Exercise:
Please output the section of the listing below that opens with the line containing "remark | result |" and closes with the line containing "-0.33 eV per atom |", exactly and with nothing else.

** Opening Data for review block **

Calculated properties

Q: What does PET-OMAD-S (machine-learned potential) give for SbVTe4 [Pmn21]?
A: The volume is 26.9 Å³ per atom.

Q: What does PBE give for a neutral V_N center (next to 3 Nb and 3 W) in Nb2WCN2 [#156] (relative to the pure elements, supercell of 24 atoms)?
A: The formation energy is 4.02 eV.

Q: What does HSE06@PBE give for a freestanding sheet of WMoTeSe3?
A: The calculated band gap is 1.88 eV.

Q: What does PBE+D3(BJ) give for MoVS2Se2 [P3m1]?
A: The lattice constant a is 3.213 Å and the lattice constant c is 12.20 Å.

Task: estimate the PBEsol result for Ni3RuGeSi [Pmn21].
Answer: mean distance from Ru to its 13 nearest neighbours 2.622 Å

Q: What does PBE give for the (11-20) surface of Cd2SeTe [R3m] (4.5 Å film)?
A: The electron affinity is 3.57 eV.

Task: estimate the SevenNet-0 (machine-learned potential) result for Li2BaSrF6 [#123].
Answer: elastic constant C44 36.39 GPa

Task: estimate the MACE-MPA-0 (machine-learned potential) result for ordered GaAs0.2Sb0.8 [#82].
Answer: formation energy -0.19 eV per atom

Task: estimate the r2SCAN+D3(BJ) result for a neutral V_Cl center in Ca3AsCl3 [#221] (relative to the pure elements, supercell of 28 atoms) (remark: doubtful: it includes the strain energy of another functional's geometry).
Answer: formation energy 5.10 eV

Q: What does PBEsol give for a neutral V_Zr center in ZrTa5C6 [#164] (48-atom host supercell) (remark: doubtful)?
A: The density of states within about 0.4 eV of the Fermi level is 0.270 states/eV per atom.

Q: What does PBEsol give for a neutral F_i center in germanium-I (32-atom host supercell)?
A: The largest shift of a host atom is 0.038 Å.

Task: estimate the LDA result for CuAsN2 [I-42d] (remark: doubtful).
Answer: formation energy 0.19 eV per atom

Task: estimate the PBEsol result for a neutral V_Zr center in a sheet of ZrTaS4 (36-atom host supercell).
Answer: height between the outermost atoms 3.024 Å, mean outward shift of the defect site's first shell of neighbours -0.015 Å and largest shift of a host atom 0.129 Å

Task: estimate the SevenNet-l3i5 (machine-learned potential) result for Si substituting for Ga in A15 Nb3Ga [Pm-3n] (1 in 8).
Answer: substitution energy -0.76 eV

Task: estimate the vdW-DF result for a P_O center (5-fold site) in RbLaTiO4 [#107] (substitution level 1/20) (remark: doubtful: it includes the strain energy of another functional's geometry).
Answer: substitution energy 6.59 eV

Task: estimate the PBEsol result for an ordered In0.5Al0.5Sb(11-20) slab [#160] (6.7-Å-thick slab).
Answer: surface energy 0.54 J/m²

Q: What does PBEsol give for an ordered HgS0.8Se0.2(100) slab [#119] (8.4-Å-thick slab)?
A: The ionization potential is 5.44 eV.

Q: What does PBEsol give for a neutral V_Si center (site 4 of 5) in ordered Si0.5Ge0.5 [#44] (supercell of 30 atoms, under germanium-rich conditions)?
A: The formation energy is 3.07 eV.

Task: estimate the MACE-MPA-0 (machine-learned potential) result for a scandium aluminate(11-20) slab [#161] (10.2-Å-thick slab).
Answer: surface energy 1.42 J/m²

Task: estimate the PBEsol result for PtAu [#123] (remark: doubtful: it includes the strain energy of another functional's geometry).
Answer: energy of mixing from Pt and Au in the Fm-3m structure 77.75 meV/atom

Task: estimate the PBEsol result for a Ru_In center (site 3 of 4) in In2AlP2Sb [#156] (substitution level 1/12) (remark: doubtful: the moment doesn't fit the electron count, so bands are partly filled on this k-mesh).
Answer: net spin moment of the cell 0.628 μB and largest spin moment on one atom 0.230 μB

Task: estimate the optB86b-vdW+U result for a neutral Ti-on-Ca antisite in cubic CaTiO3 [Pm-3m] (40-atom cell).
Answer: largest spin moment on one atom 1.712 μB

Task: estimate the PBE result for a Se_P center (4-fold site) in InBP2 [#160] (substitution level 1/14) (remark: doubtful).
Answer: density of states within about 0.4 eV of the Fermi level 0.166 states/eV per atom

Q: What does PBEsol give for beta-silicon nitride (remark: doubtful: it includes the strain energy of another functional's geometry)?
A: The formation energy is -1.26 eV per atom.
Experiment gives it a formation enthalpy of -828 kJ/mol (powder, 298.15 K, fluorine combustion calorimetry).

| compound | symmetry | system | measured | method | remark | result |
|---|---|---|---|---|---|---|
| hexagonal ScBC(11-20) surface | P6<sub>3</sub>/mmc, #194 | 8.7 Å thin film | - | PET-OMat-S (machine-learned potential) | - | specific surface energy 1.93 J/m² |
| orthorhombic PdNiGe<sub>2</sub> | Pmn2<sub>1</sub>, #31 | - | - | DFT-PBE | doubtful: it includes the strain energy of another functional's geometry | formation energy -0.33 eV per atom |
| TaSi5C6 | P3m1 | N substituting for C (site 3 of 6), 1 in 24 | - | DFT (r2SCAN) | - | substitution energy E<sub>sub</sub> -0.85 eV |
| orthorhombic MgNi<sub>2</sub>P(100) surface | Pnma, #62 | 9.6 Å thin film | - | DFT-PBEsol | - | average nearest-neighbor distance ⟨d<sub>NN</sub>⟩ 2.298 Å; slab thickness d between the centres of the outermost atoms 8.953 Å; smallest interatomic separation 2.175 Å |
| In | - | film with its surfaces parallel to the (111) planes, ~10 Å thick, outermost In replaced by Mg | - | DFT (LDA) | - | work function φ 4.26 eV |
| Sc2MnSe4 | I41/amd | Sb substituting for Mn, 1 in 4 | - | SevenNet-0 (machine-learned potential) | - | substitution energy E<sub>sub</sub> 1.14 eV |
| monoclinic Cd<sub>5</sub>HgS<sub>6</sub>(010) surface | Cm, #8 | 12.6 Å thin film | - | DFT (LDA) | - | computed minimum direct band gap 1.282 eV |
| rhombohedral GeBi<sub>2</sub>Se<sub>2</sub>Te<sub>2</sub>(10-11) surface | R-3m, #166 | 10.7 Å thin film | - | DFT (r2SCAN) | doubtful: the gap is so narrow that the bands may be crossed or inverted | computed minimum direct band gap 0.167 eV |
| OsSb2 | Pnnm | - | a = 5.912, c = 3.196 Å (on the paper's own axes) | DFT-PBE | - | a 6.012 Å; lattice constant b 6.759 Å; c 3.252 Å |
| 2H-ZnS(10-10) surface | - | 6.6 Å thin film | ZnS (cubic, F-43m): electron affinity = 3.9 eV (298 K) | WC | - | CBM depth below vacuum 3.47 eV |
| monoclinic GeSiN<sub>2</sub>O | Cm, #8 | chlorine atom occupying an oxygen lattice site (ClO) (next to 2 Si), 1 out of 6 | - | DFT-PBEsol | - | computed largest energy gap near the Fermi level 3.285 eV; computed energy gap between occupied and unoccupied states 0.000 eV |
| rhombohedral MgGeTiSnO<sub>6</sub> | R3, #146 | - | - | MACE-MPA-0 (machine-learned potential) | - | K<sub>0</sub> 113 GPa |
| wurtzite CdS | P63mc | (10-10) surface, 18.2 Å film | CdS (P63mc): electron affinity = 4.5 eV (approximate value) | SCAN | - | CBM depth below vacuum 4.63 eV |
| zinc blende BP(110) surface | - | 11.2 Å thin film | - | AM05 | - | CBM depth below vacuum 5.28 eV |
| orthorhombic ordered Ge<sub>0.25</sub>Si<sub>0.75</sub>O<sub>2</sub> | Immm, #71 | iron atom occupying a silicon lattice site (FeSi) (site 1 of 2), 1 out of 9 | - | hybrid DFT (HSE06) | - | computed energy gap between occupied and unoccupied states 2.098 eV; total spin magnetic moment of the cell 2 Bohr magnetons; maximum spin magnetic moment on a single atom 1.853 Bohr magnetons |
| bcc Fe(111) surface | - | 8.2 Å thin film | work function = 4.81 eV (bcc, single crystal, (111) face, photoemission) | DFT (LDA) | - | work function φ 3.81 eV |
| α-Li<sub>3</sub>N | - | nickel atom occupying a lithium lattice site (NiLi) (6-fold site), 1 out of 24 | - | DFT (LDA) | doubtful: it includes the strain energy of another functional's geometry | substitution energy E<sub>sub</sub> 1.72 eV |
| trigonal HfSSe | P3m1, #156 | neutral antisite selenium on the sulfur sublattice (SeS), biaxially strained by +1.5% in the (0001) plane, cell of 27 atoms | - | PBE+D3(BJ) | - | average outward displacement of the defect's nearest neighbors 0.026 Å; largest displacement magnitude among host-lattice atoms 0.026 Å |
| 4H-SiC(10-10) surface | - | H-terminated 8.0 Å slab | bulk SiC (3C, F-43m): smallest direct gap = 5.8 eV (X5v-X1c critical point transition, assigned with band calculation, reflectivity) | BLYP | - | computed minimum direct band gap 3.041 eV |
| tetragonal SnO<sub>2</sub>(100) surface | P4<sub>2</sub>/nmc, #137 | 10.8 Å thin film | SnO2 (P42/mnm): ionisation energy = 8.6 eV | DFT (r2SCAN) | - | ionization energy 6.97 eV |
| pyrite-type ZnSe2 | Pa-3 | (110) surface, 4.5 Å film | - | DFT (LDA) | - | ionization energy 5.53 eV |
| monoclinic Ca<sub>6</sub>AuMg | C2/m, #12 | - | - | DFT-PBEsol | - | average DOS within approximately ±0.2 eV of the Fermi level 1.109 states/eV per atom |
| CuPt-ordered Ga<sub>0.5</sub>Al<sub>0.5</sub>As | - | neutral vacancy on the arsenic sublattice (VAs) (next to 1 Al and 3 Ga), 28 atoms per supercell, pure elements as reference | - | DFT-PBE | doubtful: it includes the strain energy of another functional's geometry | formation energy 3.23 eV |
| tetragonal Co<sub>2</sub>NiCu(100) surface | I4/mmm, #139 | 5.1 Å thin film | - | DFT-PBEsol | - | average DOS within approximately ±0.2 eV of the Fermi level 1.456 states/eV per atom; spin polarization P close to the Fermi level -73.16 %; maximum spin magnetic moment on a single atom 1.843 Bohr magnetons |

** Closing Data for review block **

Exercise solution:
| compound | symmetry | system | measured | method | remark | result |
|---|---|---|---|---|---|---|
| hexagonal ScBC(11-20) surface | P6<sub>3</sub>/mmc, #194 | 8.7 Å thin film | - | PET-OMat-S (machine-learned potential) | - | specific surface energy 1.93 J/m² |
| orthorhombic PdNiGe<sub>2</sub> | Pmn2<sub>1</sub>, #31 | - | - | DFT-PBE | doubtful: it includes the strain energy of another functional's geometry | formation energy -0.33 eV per atom |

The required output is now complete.